**TASK PROMPT**
Which lines in the records below contain the word "this"? Report each of them.

**SOURCE MATERIAL**
↓↓↓

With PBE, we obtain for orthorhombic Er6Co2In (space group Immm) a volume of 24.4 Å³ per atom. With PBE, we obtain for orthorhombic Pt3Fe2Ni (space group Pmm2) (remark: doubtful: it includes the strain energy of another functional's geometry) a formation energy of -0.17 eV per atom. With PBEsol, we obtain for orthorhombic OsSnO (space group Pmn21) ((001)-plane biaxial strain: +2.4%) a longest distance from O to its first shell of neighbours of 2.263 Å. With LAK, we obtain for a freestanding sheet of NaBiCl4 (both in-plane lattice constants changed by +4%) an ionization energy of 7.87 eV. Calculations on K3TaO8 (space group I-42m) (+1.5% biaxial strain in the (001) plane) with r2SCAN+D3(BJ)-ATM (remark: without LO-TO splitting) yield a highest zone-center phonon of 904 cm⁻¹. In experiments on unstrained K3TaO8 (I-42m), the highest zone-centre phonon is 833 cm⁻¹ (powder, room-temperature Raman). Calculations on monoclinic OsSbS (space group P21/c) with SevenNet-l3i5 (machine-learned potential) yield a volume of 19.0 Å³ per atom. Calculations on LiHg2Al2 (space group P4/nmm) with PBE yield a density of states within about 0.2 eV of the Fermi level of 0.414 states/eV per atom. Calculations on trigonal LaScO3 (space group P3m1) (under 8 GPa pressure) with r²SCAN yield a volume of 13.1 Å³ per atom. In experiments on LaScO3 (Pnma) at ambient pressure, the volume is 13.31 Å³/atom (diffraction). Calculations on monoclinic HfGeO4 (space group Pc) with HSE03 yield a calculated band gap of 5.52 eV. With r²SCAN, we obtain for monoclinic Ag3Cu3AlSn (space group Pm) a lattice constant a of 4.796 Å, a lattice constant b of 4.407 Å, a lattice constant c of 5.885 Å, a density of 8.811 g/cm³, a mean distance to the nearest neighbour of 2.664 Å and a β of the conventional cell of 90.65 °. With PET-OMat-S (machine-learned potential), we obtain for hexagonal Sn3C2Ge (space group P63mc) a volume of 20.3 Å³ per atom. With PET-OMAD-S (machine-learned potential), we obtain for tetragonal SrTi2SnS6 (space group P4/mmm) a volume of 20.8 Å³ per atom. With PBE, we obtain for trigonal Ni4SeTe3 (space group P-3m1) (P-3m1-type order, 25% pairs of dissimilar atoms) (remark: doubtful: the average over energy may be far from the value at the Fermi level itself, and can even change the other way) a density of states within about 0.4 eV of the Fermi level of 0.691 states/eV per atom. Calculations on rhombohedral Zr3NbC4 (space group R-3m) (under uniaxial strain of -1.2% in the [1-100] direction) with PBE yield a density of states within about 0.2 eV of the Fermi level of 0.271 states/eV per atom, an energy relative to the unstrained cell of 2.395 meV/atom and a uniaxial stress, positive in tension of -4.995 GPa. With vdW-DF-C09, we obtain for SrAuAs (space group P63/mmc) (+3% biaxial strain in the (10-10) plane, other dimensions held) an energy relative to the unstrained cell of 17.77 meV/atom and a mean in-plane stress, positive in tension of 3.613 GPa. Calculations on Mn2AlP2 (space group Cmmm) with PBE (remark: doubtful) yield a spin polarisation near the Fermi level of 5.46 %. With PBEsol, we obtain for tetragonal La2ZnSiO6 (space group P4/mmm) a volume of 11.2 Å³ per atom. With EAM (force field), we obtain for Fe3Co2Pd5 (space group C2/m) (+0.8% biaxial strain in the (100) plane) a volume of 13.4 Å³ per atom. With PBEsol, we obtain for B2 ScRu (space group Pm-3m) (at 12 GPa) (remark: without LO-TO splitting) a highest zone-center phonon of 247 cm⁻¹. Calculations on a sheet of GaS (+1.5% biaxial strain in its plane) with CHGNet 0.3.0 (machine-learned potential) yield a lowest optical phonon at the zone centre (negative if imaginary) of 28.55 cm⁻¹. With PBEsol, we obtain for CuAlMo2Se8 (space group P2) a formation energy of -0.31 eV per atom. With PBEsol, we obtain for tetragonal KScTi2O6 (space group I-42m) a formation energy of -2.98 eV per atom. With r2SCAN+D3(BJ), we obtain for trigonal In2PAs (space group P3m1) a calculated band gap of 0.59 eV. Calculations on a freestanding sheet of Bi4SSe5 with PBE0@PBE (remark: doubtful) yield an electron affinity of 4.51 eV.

↑↑↑
↓↓↓

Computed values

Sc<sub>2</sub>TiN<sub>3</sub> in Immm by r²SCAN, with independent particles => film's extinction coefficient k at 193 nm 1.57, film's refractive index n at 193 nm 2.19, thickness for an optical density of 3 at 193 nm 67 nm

↑↑↑
↓↓↓

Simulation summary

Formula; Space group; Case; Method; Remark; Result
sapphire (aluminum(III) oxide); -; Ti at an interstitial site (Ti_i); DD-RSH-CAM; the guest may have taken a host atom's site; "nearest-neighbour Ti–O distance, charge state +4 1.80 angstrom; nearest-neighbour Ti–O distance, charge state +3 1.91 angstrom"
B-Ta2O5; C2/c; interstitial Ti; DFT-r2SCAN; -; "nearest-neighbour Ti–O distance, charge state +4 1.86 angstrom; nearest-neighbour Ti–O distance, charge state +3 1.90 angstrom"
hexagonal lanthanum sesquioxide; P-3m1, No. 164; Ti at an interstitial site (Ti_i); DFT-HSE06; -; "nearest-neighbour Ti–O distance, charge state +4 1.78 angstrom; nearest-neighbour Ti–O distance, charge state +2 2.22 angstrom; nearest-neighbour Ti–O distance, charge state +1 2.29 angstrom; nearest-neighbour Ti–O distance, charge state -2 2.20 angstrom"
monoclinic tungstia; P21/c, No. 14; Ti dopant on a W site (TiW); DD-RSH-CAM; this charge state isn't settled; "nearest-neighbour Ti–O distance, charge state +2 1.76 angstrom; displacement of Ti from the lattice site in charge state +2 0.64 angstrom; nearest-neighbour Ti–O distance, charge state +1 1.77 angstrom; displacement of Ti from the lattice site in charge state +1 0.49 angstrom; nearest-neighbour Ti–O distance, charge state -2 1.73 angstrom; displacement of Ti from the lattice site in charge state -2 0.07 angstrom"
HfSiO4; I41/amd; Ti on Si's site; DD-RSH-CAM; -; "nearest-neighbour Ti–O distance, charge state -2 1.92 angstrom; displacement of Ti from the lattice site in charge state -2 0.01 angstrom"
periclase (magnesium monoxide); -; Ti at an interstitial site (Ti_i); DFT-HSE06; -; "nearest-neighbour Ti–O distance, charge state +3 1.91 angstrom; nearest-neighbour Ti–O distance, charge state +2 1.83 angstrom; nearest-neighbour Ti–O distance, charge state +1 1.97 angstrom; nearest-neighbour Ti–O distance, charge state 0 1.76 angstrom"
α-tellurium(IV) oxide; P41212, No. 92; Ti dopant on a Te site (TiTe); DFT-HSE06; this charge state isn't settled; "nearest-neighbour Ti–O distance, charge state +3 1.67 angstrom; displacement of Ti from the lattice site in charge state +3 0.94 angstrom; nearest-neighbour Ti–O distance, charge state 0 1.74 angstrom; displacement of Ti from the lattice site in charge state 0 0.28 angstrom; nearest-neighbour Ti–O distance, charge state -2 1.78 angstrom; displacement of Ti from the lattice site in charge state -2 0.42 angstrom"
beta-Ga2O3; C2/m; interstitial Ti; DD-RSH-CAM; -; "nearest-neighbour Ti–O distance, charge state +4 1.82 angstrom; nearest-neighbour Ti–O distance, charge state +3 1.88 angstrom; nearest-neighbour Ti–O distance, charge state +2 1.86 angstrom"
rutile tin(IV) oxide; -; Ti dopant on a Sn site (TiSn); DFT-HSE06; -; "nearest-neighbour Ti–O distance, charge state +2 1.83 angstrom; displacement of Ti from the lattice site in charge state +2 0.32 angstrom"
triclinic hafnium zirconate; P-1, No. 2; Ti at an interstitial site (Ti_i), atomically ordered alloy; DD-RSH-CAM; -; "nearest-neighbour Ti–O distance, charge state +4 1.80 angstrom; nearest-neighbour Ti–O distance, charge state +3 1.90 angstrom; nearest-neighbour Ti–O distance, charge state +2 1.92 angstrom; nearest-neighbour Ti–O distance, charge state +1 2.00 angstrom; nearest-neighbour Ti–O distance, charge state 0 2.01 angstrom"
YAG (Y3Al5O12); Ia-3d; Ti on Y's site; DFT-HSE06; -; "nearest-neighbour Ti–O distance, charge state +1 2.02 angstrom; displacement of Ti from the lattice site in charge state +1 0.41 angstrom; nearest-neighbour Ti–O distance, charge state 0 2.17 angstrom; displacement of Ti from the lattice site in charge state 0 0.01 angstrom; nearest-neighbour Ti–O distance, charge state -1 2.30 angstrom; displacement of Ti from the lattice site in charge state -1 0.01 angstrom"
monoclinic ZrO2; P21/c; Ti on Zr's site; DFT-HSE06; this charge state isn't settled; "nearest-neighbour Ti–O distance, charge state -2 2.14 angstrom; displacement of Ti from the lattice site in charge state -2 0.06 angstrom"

↑↑↑

**TASK ANSWER**
monoclinic tungstia; P21/c, No. 14; Ti dopant on a W site (TiW); DD-RSH-CAM; this charge state isn't settled; "nearest-neighbour Ti–O distance, charge state +2 1.76 angstrom; displacement of Ti from the lattice site in charge state +2 0.64 angstrom; nearest-neighbour Ti–O distance, charge state +1 1.77 angstrom; displacement of Ti from the lattice site in charge state +1 0.49 angstrom; nearest-neighbour Ti–O distance, charge state -2 1.73 angstrom; displacement of Ti from the lattice site in charge state -2 0.07 angstrom"
α-tellurium(IV) oxide; P41212, No. 92; Ti dopant on a Te site (TiTe); DFT-HSE06; this charge state isn't settled; "nearest-neighbour Ti–O distance, charge state +3 1.67 angstrom; displacement of Ti from the lattice site in charge state +3 0.94 angstrom; nearest-neighbour Ti–O distance, charge state 0 1.74 angstrom; displacement of Ti from the lattice site in charge state 0 0.28 angstrom; nearest-neighbour Ti–O distance, charge state -2 1.78 angstrom; displacement of Ti from the lattice site in charge state -2 0.42 angstrom"
monoclinic ZrO2; P21/c; Ti on Zr's site; DFT-HSE06; this charge state isn't settled; "nearest-neighbour Ti–O distance, charge state -2 2.14 angstrom; displacement of Ti from the lattice site in charge state -2 0.06 angstrom"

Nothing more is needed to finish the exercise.